ICANN has recently appointed the World Intellectual Property Organization (WIPO) to be the exclusive provider of dispute resolution services when a third party files a formal “Legal Rights Objection” or “LRO” to a pending application under the new gTLD program.
In assessing the validity of an LRO, the WIPO panel will decide whether the applied-for gTLD (i) takes unfair advantage of the unique character or the reputation of the objector’s registered or unregistered trademark, intergovernmental organization (IGO) name or acronym, or (ii) without justification, the gTLD impairs the distinctive character or the reputation of the objector’s mark, IGO name or acronym, or (iii) creates an impermissible likelihood of confusion between the applied-for gTLD and the objector’s mark, IGO name or acronym.
For objections based on registered or unregistered trademark rights, WIPO has indicated that the following factors will be considered by the appointed panel:
- Whether the applied-for gTLD is identical or similar, including in appearance, phonetic sound, or meaning, to the objector’s existing mark;
- Whether the objector’s acquisition and use of rights in the mark has been bona fide;
- Whether and to what extent there is recognition in the relevant sector of the public of the sign corresponding to the gTLD, as the mark of the objector, of the applicant or of a third party;
- Applicant’s intent in applying for the gTLD, including whether the applicant, at the time of application for the gTLD, had knowledge of the objector’s mark, or could not have reasonably been unaware of that mark, and including whether the applicant has engaged in a pattern of conduct whereby it applied for or operates TLDs or registrations in TLDs which are identical or confusingly similar to the marks of others;
- Whether and to what extent the applicant has used, or has made demonstrable preparations to use, the sign corresponding to the gTLD in connection with a bona fide offering of goods or services or a bona fide provision of information in a way that does not interfere with the legitimate exercise by the objector of its mark rights;
- Whether the applicant has marks or other intellectual property rights in the sign corresponding to the gTLD, and, if so, whether any acquisition of such a right in the sign, and use of the sign, has been bona fide, and whether the purported or likely use of the gTLD by the applicant is consistent with such acquisition or use;
- Whether and to what extent the applicant has been commonly known by the sign corresponding to the gTLD, and if so, whether any purported or likely use of the gTLD by the applicant is consistent therewith and bona fide; and
- Whether the applicant’s intended use of the gTLD would create a likelihood of confusion with the objector’s mark as to the source, sponsorship, affiliation, or endorsement of the gTLD.

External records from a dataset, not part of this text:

| Tb 39 | 1.067 | 3.686 | −4.914 | 0.001 | −0.001 | 10, 10, 10 |
| Tb 40 | 5.338 | 0.034 | −1.655 | held |  | 11, 11, 11 |
| Tb 41 | −1.041 | 3.681 | −1.655 | held |  | 11, 11, 11 |
| Tb 42 | 2.115 | 1.852 | −1.655 | held |  | 11, 11, 11 |
| Tb 43 | 4.275 | 1.866 | 1.648 | held |  | 11, 11, 11 |
| Tb 44 | 1.059 | 0.015 | 1.648 | held |  | 11, 11, 11 |
| Tb 45 | 1.078 | 3.686 | 1.648 | held |  | 11, 11, 11 |
| Tb 46 | 5.335 | 0.003 | 4.913 | 0.000 | 0.000 | 10, 10, 10 |
| Tb 47 | −1.066 | 3.699 | 4.913 | 0.001 | 0.000 | 10, 10, 10 |
| Tb 48 | 2.143 | 1.865 | 4.913 | 0.001 | 0.000 | 10, 10, 10 |

These are the cut slab's bonds that have an atom within 2 Å of the outermost ones, with the same pairs of atoms after relaxing.

| Bond | Count | Mean and range as cut (Å) | Relaxed (Å) |
| --- | --- | --- | --- |
| Tb–Cl | 18 | 2.773 (2.75 to 2.79) | 2.774 (2.75 to 2.79) |
| Tb–H | 42 | 2.247 (2.11 to 2.46) | 2.247 (2.11 to 2.46) |

The surface stress f is the face's pull on the crystal along it. VASP printed these stresses for the slab's lowest point and then for the crystal, where a negative one is tension. x and y are those of the coordinates above, in which the surface cell's edges are (6.385, 0.000) and (−3.192, 5.530) Å.

```
  Direction    XX          YY          ZZ          XY          YZ          ZX
  in kB      -1.47495    -1.51672    -1.34343    -0.02173     0.00147     0.00315

  Direction    XX          YY          ZZ          XY          YZ          ZX
  in kB      -2.59188    -2.56014    -2.80730    -0.00083    -0.01720     0.01395
```

With the slab's cell of 1015.6 Å³, and the 577.8 Å³ that its atoms fill in the crystal, f = −0.01 (σ_slab V_slab − σ_crystal V_crystal)/2A in N/m. So f_xx = −0.01 × (−1.475 × 1015.6 − (−2.592) × 577.8)/(2 × 35.31) = 0.00 N/m, and likewise f_yy = 0.01 and f_xy = 0.00. Its principal values are 0.00 and 0.01 N/m. A positive value means that the face would shrink, and each is the mean of the slab's two sides.

At point 1, one step from the lowest, the slab's stress was:

```
  Direction    XX          YY          ZZ          XY          YZ          ZX
  in kB      -1.81389    -1.85391    -2.13474    -0.02033     0.00190     0.00433
```

That step changes a principal value by at most 0.05 N/m.

At the starting geometry the slab's stress and the crystal's on the finer mesh were:

```
  Direction    XX          YY          ZZ          XY          YZ          ZX
  in kB      -1.82454    -1.86462    -2.10484    -0.02039     0.00188     0.00430

  Direction    XX          YY          ZZ          XY          YZ          ZX
  in kB      -2.57874    -2.54654    -2.82858    -0.00037    -0.01688     0.01422
```

There f_xx, f_yy and f_xy are 0.05, 0.06 and 0.00 N/m on the usual mesh, and 0.05, 0.06 and 0.00 on the finer. The largest change of a principal value is 0.00 N/m.

The error bar of this face's principal stresses, in N/m, is 0.049 for the last step and 0.003 for the mesh, which combine as √(0.049² + 0.003²) = 0.049. It leaves out the thickness and the held atoms.

By Tersoff and Hamann's rule, an STM's current follows the density of the states between the Fermi level and the bias, at the tip. The tip is set to follow the density that those states have on average 2.5 Å above the outermost atom, or 8 times their largest near 5 Å if that is more. From VASP's partial densities the program returned:

| States | Window on the slab's zero (eV) | Levels in it | Density followed (e/Å³) | Lowest and highest tip (Å) | Corrugation (Å) |
| --- | --- | --- | --- | --- | --- |
| filled | −1.29 to −0.78 | 2 | 4.58e−07 | 0.40 and 2.38 | at least 1.98 |
| empty | −0.13 to 0.38 | 4 | 4.29e−07 | 2.14 and 2.67 | 0.53 |

The tip is kept between −2.0 and 5 Å. An image that rests on few levels depends on the k-mesh. Narrow numerical spikes, at 7 grid points, were replaced by the median around them. A crystal with a gap would have to be doped, or be a thin film on a conductor, to be imaged.

The (001) slab's upper side in a simulated constant-current STM, from its filled and empty states within 0.5 eV of the gap. Heights are from the outermost atom, and the atoms within 1.2 Å of that are marked in the left half. In the grey areas the tip came within 1.5 Å of an atom, or within 0.15 Å of its lowest allowed height, before it reached that current, and gaps of under about 1 Å between such areas are grey too.

### What the slabs give

| Face | DFT (J/m²) | PET-OMat (J/m²) | Ratio | 2γ in DFT (meV/Å²) |
| --- | --- | --- | --- | --- |
| (001) | 0.120 | 0.139 | 0.87 | 15.0 |

The errors of (001) in J/m² are 0.000 for further relaxation, 0.000 for the thickness and 0.000 for the mesh, which combine as √(0.000² + 0.000² + 0.000²) = 0.000 (rounded up to 0.01). The error bars cover further relaxation, the thickness and the mesh. They don't cover the functional's own error.

The least work that parts the crystal along (001) is that of making two faces, 2γ = 0.240 J/m². A real crack takes more. Since that cut breaks no bond of the first shells, it is also the energy of peeling thick flakes apart there.

### Result

The one face calculated in r²SCAN+rVV10, (001), has 0.12 ± 0.01 J/m², with Cl outermost. Its cut breaks no bond of the crystal's first shells. Making two such faces takes 2γ = 0.24 J/m², or 15 meV/Å². PET-OMat gives 0.14 for it. The error bars cover further relaxation, the thickness and the mesh. They don't cover the functional's own error. In PET-OMat the 11 faces run from 0.14 to 1.26 J/m².

By PET-OMat's energies the equilibrium crystal has the most area on (001) (80% of its area), (1 −1 0) (7%) and (010) (5%), with a mean of 0.34 J/m².

### Limits

The faces are clean, in vacuum and at 0 K, and have the crystal's own composition. A rearrangement that one shake missed, a reconstruction in a larger cell, another termination or adsorbed molecules could lower them. The two sides of (001) differ, so its energy is their mean. The shape lacks (3 0 −1) and (0 3 −1), which gave no usable slab and might take a share of it. The 4f shell of Tb is frozen in the core, without spin. On the crystal as DFT relaxed it, the largest force was 0.42 eV/Å in PET-MAD and 0.12 in PET-OMat.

The fees associated with the LRO process are far higher than those associated with a standard complaint pursuant to the Uniform Domain Name Resolution Policy (UDRP). In an LRO proceeding, each party must pay a $10,000 fee for arbitration by a single-member panel. If the applicant fails to pay the $10,000 fee required to respond to the LRO complaint, the objection will be deemed successful. Similar to the UDRP process, monetary damages are not available in an LRO proceeding. The sole remedies are the success or dismissal of the objection.
Currently, the LRO objection filing period is anticipated to be seven months, from May 1 to December 1, 2012.
In addition to the LRO process, three other types of objection-based dispute resolution procedures exist which will not be administered by WIPO, namely, “String Confusion Objection,” “Limited Public Interest Objection,” and “Community Objection.”